ABOUT THIS EXERCISE
With the first line as the start and the line containing "[EAM (force field)]" as the end, write out every line of the records exactly.

___ INPUT RECORDS ___

[PET-OMAD-S (machine-learned potential)] ordered Zr0.5Ti0.5N [P-6m2], started as P3m1: relative energy vs. the P-6m2 polymorph = 0.00 meV per atom
[PET-OMat-S (machine-learned potential)] CsCl-type CuTi: relative energy vs. the P-6m2 polymorph = -147.2 meV per atom
[EAM (force field)] AuCu [Pm-3m]: relative energy vs. the P-6m2 polymorph = 24.09 meV per atom
[PET-MAD-S 1.6 (machine-learned potential)] rocksalt gallium(II) telluride [Fm-3m] (remark: doubtful: it includes the strain energy of another functional's geometry): relative energy vs. the P-6m2 polymorph = 216.4 meV per atom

tetragonal Ag2Cd (space group No. 139) (under biaxial strain of +1.5% in the (001) plane) was studied in r2SCAN, where its density of states within about 0.2 eV of the Fermi energy equals 0.274 states/eV per atom.
CsCl-type YAg was studied in WC, where its bulk modulus equals 82 GPa. As measured, YAg (Pm-3m) has a bulk modulus of 70.1 GPa (single crystal, from measured single-crystal elastic constants).
monoclinic zinc germanium nitride (space group No. 14) was studied in PBE, where its shortest Zn nearest-neighbour distance equals 2.004 angstrom and its maximum distance from Zn to its first-shell neighbors equals 2.106 angstrom.
Within PBEsol, InGaS2Te (space group Imm2) is found to have an E_f of -0.51 eV per atom.
monoclinic H4MnO2BrCl (space group No. 8) (+1% strain applied along the [010] axis) was studied in r2SCAN (remark: doubtful), where its hole effective mass (harmonic mean over directions) equals 1.859 m₀.
Within PBE+D3(BJ), trigonal Zr2WMoS8 (space group No. 156) (P = 2 GPa) (remark: doubtful) is found to have a density of states within about 0.4 eV of the Fermi energy of 0.162 states/eV per atom.
Within LDA, hexagonal Co6IrNi (space group No. 187) is found to have a magnetization M of 1.27 μB per atom.
Within PBE+D2, monoclinic Cu2GaAlO4 (space group No. 10) (P = 10 GPa) is found to have an electron effective mass of 0.58 m₀.
Within PBEsol, a two-dimensional crystal of Sb2TaNbS8 (ε_biax = +1% in plane) is found to have a work function of 5.61 eV.
CoPdCu (space group P-3m1) (+0.75% biaxial strain in the (0001) plane) was studied in PBEsol (remark: doubtful), where its strain perpendicular to the (0001) plane equals -0.560 %.
Within LDA, orthorhombic SnMoO4 (space group No. 65) (under biaxial strain of +1.5% in the (001) plane) is found to have a density of states within about 0.2 eV of the Fermi energy of 0.409 states/eV per atom, a degree of spin polarisation around EF of 64.25 % and a largest atomic spin magnetic moment of 1.698 μB.
monoclinic YAl3O6 (space group No. 12) (under biaxial strain of +1.5% in the (001) plane, other dimensions fixed) was studied in PBE, where its strain energy equals 5.869 meV/atom and its direction-averaged in-plane stress σip (positive for tension) equals 5.596 GPa.
Within PBEsol, orthorhombic Al2SnO5 (space group No. 63) (under biaxial strain of +0.8% in the (001) plane) is found to have a cell length a of 3.682 angstrom, a b-axis lattice constant of 9.700 angstrom, a unit cell dimension c of 9.988 angstrom, a ρ_calc of 4.705 g cm⁻³, a mean nearest-neighbour distance of 1.898 angstrom and a shortest Sn nearest-neighbour distance of 1.977 angstrom.
Cd4Zn2SSe5 (space group P3m1) was studied in Stillinger-Weber (force field), where its bulk modulus equals 59 GPa.
Within HSE06@PBE, trigonal CdZnSSe (space group No. 156) (same cell size and shape as HgZnSSe) is found to have a theoretical bandgap energy of 2.10 eV. Experiment gives Cd0.5Zn0.5S0.5Se0.5 (wurtzite, P63mc) a band gap of 2.45 eV (film, 300 K, optical transmission).
α-quartz germanium dioxide was studied in PBE, where its volume per atom equals 14.4 Å³ per atom. When GeO2 (P3121) is measured, the volume is 13.54 Å³/atom (298 K, diffraction).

PBE predicts that tetragonal CuAlO2 in I-4m2, tetragonal has a net magnetization of 0.00 μB/atom.
r2SCAN predicts that orthorhombic MgBeO2 in Pna2_1, orthorhombic has a volumetric mass density of 3.00 g/cm3, a ΔE vs. competing phases of 103 meV per atom and a cohesive energy of 5.67 eV per atom.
First-principles data

DFT (PBEsol) run on monoclinic SiGe2Sb4 [P21/m] finished: near-Fermi-level density of states (DOS, window half-width ≈ 0.4 eV) = 0.352 states/eV per atom
r2SCAN meta-GGA run on trigonal NbSi5C6 [P3m1], -1.6% (0001) biaxial strain finished: near-Fermi-level density of states (DOS, window half-width ≈ 0.4 eV) = 0.188 states/eV per atom, E_strain = 9.798 meV/atom, ⟨σ∥⟩ (tension positive) = -9.300 GPa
We ran LAK on C₂CrMoVW (P4mm) (lattice fixed to that of NbMoVCrC₂) and found that its N(E) within ~0.2 eV of E_F is 0.534 states/eV per atom.

We ran r2SCAN meta-GGA on TiNbAu (P4/nmm) (at 16 GPa) and found that its volumetric strain is -8.058 %.

When intermetallic La₂Ir₂Pd (C2/m) is calculated with PBEsol+DMFT, the largest lasting magnetic moment of any d shell in the paramagnetic regime is 0.036 Bohr magnetons, the maximum short-time (τ = 0) d-shell moment is 0.775 Bohr magnetons and the ratio of the quasiparticle effective mass to the band mass is 1.010.

When the lutetium aluminum chloride LuAlCl₆ (C2) is calculated with HSE06+D3, the minimum optical phonon frequency ω_min at the Γ point (imaginary modes negative) is 56.99 1/cm.

We ran evGW0@r²SCAN on PdP2 (C2/c) (-2.4% uniaxial strain along [001]) and found that its computed E_g (direct) is 1.024 eV.

When the potassium copper bromide K₂CuBr (Cmcm) is calculated with DFT-LDA, the computed band gap is 0.00 eV.

We ran DFT (PBEsol) on the gallium sulfide GaS (Pnnm) and found that its mass per unit volume is 4.244 g/cm^3, its average nearest-neighbor distance is 2.327 Å, its b lattice parameter is 9.599 Å, its unit-cell parameter c is 3.641 Å and its average distance from the Ga site to its 4 nearest neighbors is 2.374 Å. In experiments on GaS (P63/mmc), the density is 3.86 g/cm³ (298 K).

When intermetallic VRh (P2/m) is calculated with r²SCAN+SOC, the N(E) within ~0.2 eV of E_F is 0.697 states/eV per atom.

We ran HSE06 hybrid DFT on CdGaSbTe (R3m) (+1.5% (0001) biaxial strain) and found that its computed E_g (direct) is 0.439 eV, its total energy per atom referenced to zero strain is 4.008 meV per atom and its average in-plane stress (tensile positive) is 1.310 GPa.

We ran r2SCAN meta-GGA on B5P3Sb2 (R3m) (+3% biaxial strain in the (0001) plane) and found that its total energy per atom referenced to zero strain is 25.69 meV per atom and its average in-plane stress (tensile positive) is 9.095 GPa.

When PtCuNi2 (P4/mmm) is calculated with DFT (PBEsol), the volume is 11.9 Å³ per atom.

We ran AM05 on BMo₂P (P6₃/mmc) and found that its volume is 12.6 Å³ per atom.

We ran SevenNet-0 (machine-learned potential) on the cadmium mercury zinc oxide CdHgZn₂O₄ (R3m) (remark: without LO-TO splitting) and found that its highest optical phonon frequency at Γ is 513 1/cm.

When MgP₄Si₂Zn (Cm) is calculated with r2SCAN meta-GGA, the frequency of the highest optical mode at Γ in the computed cell is 507.1 1/cm and the energy relative to the composition-weighted average of MgSiP₂ and ZnSiP₂ in their Cm forms is 11.96 meV per atom.

We ran DFT (PBEsol) on intermetallic CoPtCu (P4/nmm) (remark: without LO-TO splitting) and found that its highest optical phonon frequency at Γ is 263 1/cm.

We ran HSE06 hybrid DFT on Pt5Li (P4/mmm) and found that its volume is 14.6 Å³ per atom.

We ran SevenNet-0 (machine-learned potential) on the calcium silver copper arsenide Ca₂AgCuAs₂ (P-6m2) and found that its volume is 21.5 Å³ per atom.

We ran MS0 on As₂In₃Sb (I-4m2) and found that its volume is 30.6 Å³ per atom.

When AlO₄Sb (Cmcm) is calculated with HSE06 hybrid DFT (remark: doubtful: two programs disagree under PBEsol), the enthalpy of formation is -1.92 eV per atom.

When the strontium gold hafnium selenide Sr₂Au₂HfSe₅ (C2/m) is calculated with DFT (PBEsol), the enthalpy of formation is -1.11 eV per atom.

We ran HISS on intermetallic CoGa₂Al₆ (P-62m) and found that its computed band gap is 0.00 eV.

When VMn3In2C2 (P3m1) is calculated with PET-OMat-S (machine-learned potential) (remark: without LO-TO splitting), the highest optical phonon frequency at Γ is 656 1/cm.

When BaI₆KRbSn (R3) is calculated with SCAN0, the computed band gap is 4.43 eV.

When Al₂CuISe₃ (Cm) is calculated with TPSS (remark: doubtful: it includes the strain energy of another functional's geometry), the enthalpy of formation is -0.68 eV per atom.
Calculations on Mg3Zr4N7 (R3m) with DFT-r2SCAN yield a rigidity modulus of 77 GPa and a modulus of elasticity in tension of 202 GPa.
With DFT-HSE06, we obtain for CsLi4AlAs2S (Ibam) a computed min. direct gap of 2.17 eV and a computed energy gap including spin-orbit interaction of 2.09 eV.
With DFT-r2SCAN, we obtain for the Zr4C3N(01-18) surface (R-3m) (remark: on (01−18), O next to Zr, H to C) a r2SCAN energy of H2O fragments coadsorbed on neighboring sites of -1.43 eV.
Calculations on PdPtTlIn (Cmcm) with DFT-PBEsol yield a D_calc of 13.75 g cm⁻³, a decomposition energy (negative if stable) of 83 meV/atom and a DOS at EF of 0.32 per eV per atom.
Calculations on PbZr2O6 (P2_1/c) with DFT-r2SCAN yield a net magnetic moment μ of 0.00 μB/atom.
Calculations on Ba2NiNbO6 (P6_3mc) with r2SCAN+U yield an incompressibility of 140 GPa.
Calculations on SrLaAlTiO6 (P4mm) with DFT-r2SCAN yield a D_calc of 5.77 g cm⁻³, a decomposition energy (negative if stable) of 15 meV/atom and a cohesion energy of 6.63 eV per atom.
With DFT-r2SCAN, we obtain for AgMo2O6 (Pm) a heat of formation of -1.76 eV per atom.
Calculations on the (010) surface of M-type GdTaO4 (C2/c) with DFT-r2SCAN yield an ionization potential (IP) of 7.66 eV.
With r2SCAN+rVV10, we obtain for SiSF2 (Amm2) a mean atomic volume of 17.5 Å3/atom.
Calculations on LaMoSbO6 (P21/m) with DFT-r2SCAN yield a decomposition energy (negative if stable) of 40 meV/atom.
Calculations on B-holmia with DFT-r2SCAN yield a rigidity modulus of 74 GPa and a modulus of elasticity in tension of 193 GPa. Experiment gives Ho2O3 (Ia-3) a shear modulus of 65.5 GPa (extrapolated to zero porosity, at room temperature, by sonic resonance, on a polycrystal) and a Young's modulus of 175 GPa (powder, sonic resonance).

DFT results

According to PBE+D3, ordered Sn₀.₅Si₀.₅O₂ in C222₁ (remark: doubtful: it includes the strain energy of another functional's geometry) has a formation energy of -1.94 eV per atom.
At the PBE+D3(BJ) level, α-quartz germanium dioxide (remark: doubtful: it includes the strain energy of another functional's geometry) shows a formation energy of -1.65 eV per atom. As measured, it has a formation enthalpy of -550 kJ/mol (298 K, thermochemical tables).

Simulation summary

Cs₂Ga₂As₂O (No. 12); MACE-MPA-0 (machine-learned potential); shear modulus (VRH average) 16.40 GPa; Young's modulus (Voigt–Reuss–Hill average) 39.71 GPa; ν_VRH 0.211; longitudinal sound speed in the polycrystalline material 3.034 km s⁻¹; transverse elastic wave velocity in the polycrystal 1.837 km s⁻¹; elastic Debye temperature θ_D 199.3 K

Simulation summary

| Crystal | Space group | experimental value | Method | Result |
|---|---|---|---|---|
| SrTaF7 | P21/m | - | r²SCAN0 | electronic dielectric constant 2.26; frequency of the softest optical mode at the Brillouin-zone center 46 cm-1; top of the phonon spectrum at Γ with the LO–TO correction applied 685 cm-1 |
| tetragonal silver aluminum telluride | I-42d | - | phonons at Γ and the response to a field (r²SCAN) | εs (AMSET input) 9.5; effective phonon energy for polar optical scattering 27 meV |
| orthorhombic barium dititanate (111) | Cmcm | - | r²SCAN | surface formation energy 0.45 J/m² |
| rhombohedral ZrMnO3 | R3c | - | r²SCAN+U | theoretical density 5.28 g cm⁻³; formation energy with respect to competing phases 28 meV/atom |
| Zn3In2S6 | R3 | Zn3In2S6 (P3m1): volume = 22.29 Å³/atom (diffraction) | r²SCAN+rVV10 | volume per atom 22.0 Å3/atom |
| tetragonal Tc3Nb2Ca | P4/mmm | - | r²SCAN | current spin polarization P (majority minus minority) -2 %; lowest Drude plasma frequency in any crystal direction 3.38 eV; ωp (maximum over directions) 5.92 eV; ρλ product 9.0 10⁻¹⁶ Ω m²; resistivity × electron MFP, best axis 7.3 10⁻¹⁶ Ω m²; ρλ along the worst axis 17.5 10⁻¹⁶ Ω m² |
| DyCrO3 | Pnma | - | Boltzmann equation in r²SCAN+U | κC/(κP + κC) at T = 300 K (r2SCAN+U phonon BTE) 3.56 %; mean fractional linewidth ⟨Γ/ω⟩ at T = 300 K from the r2SCAN+U phonon Boltzmann equation 1.41 % |
| orthorhombic CdSr2SbP | Cmc21 | - | G0W0@r²SCAN, with spin-orbit coupling where it matters, averaged at 300 K, over all directions | ⟨mh*⟩ (G₀W₀) 0.536 m0 |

___

SOLUTION TO THIS EXERCISE
[PET-OMAD-S (machine-learned potential)] ordered Zr0.5Ti0.5N [P-6m2], started as P3m1: relative energy vs. the P-6m2 polymorph = 0.00 meV per atom
[PET-OMat-S (machine-learned potential)] CsCl-type CuTi: relative energy vs. the P-6m2 polymorph = -147.2 meV per atom
[EAM (force field)] AuCu [Pm-3m]: relative energy vs. the P-6m2 polymorph = 24.09 meV per atom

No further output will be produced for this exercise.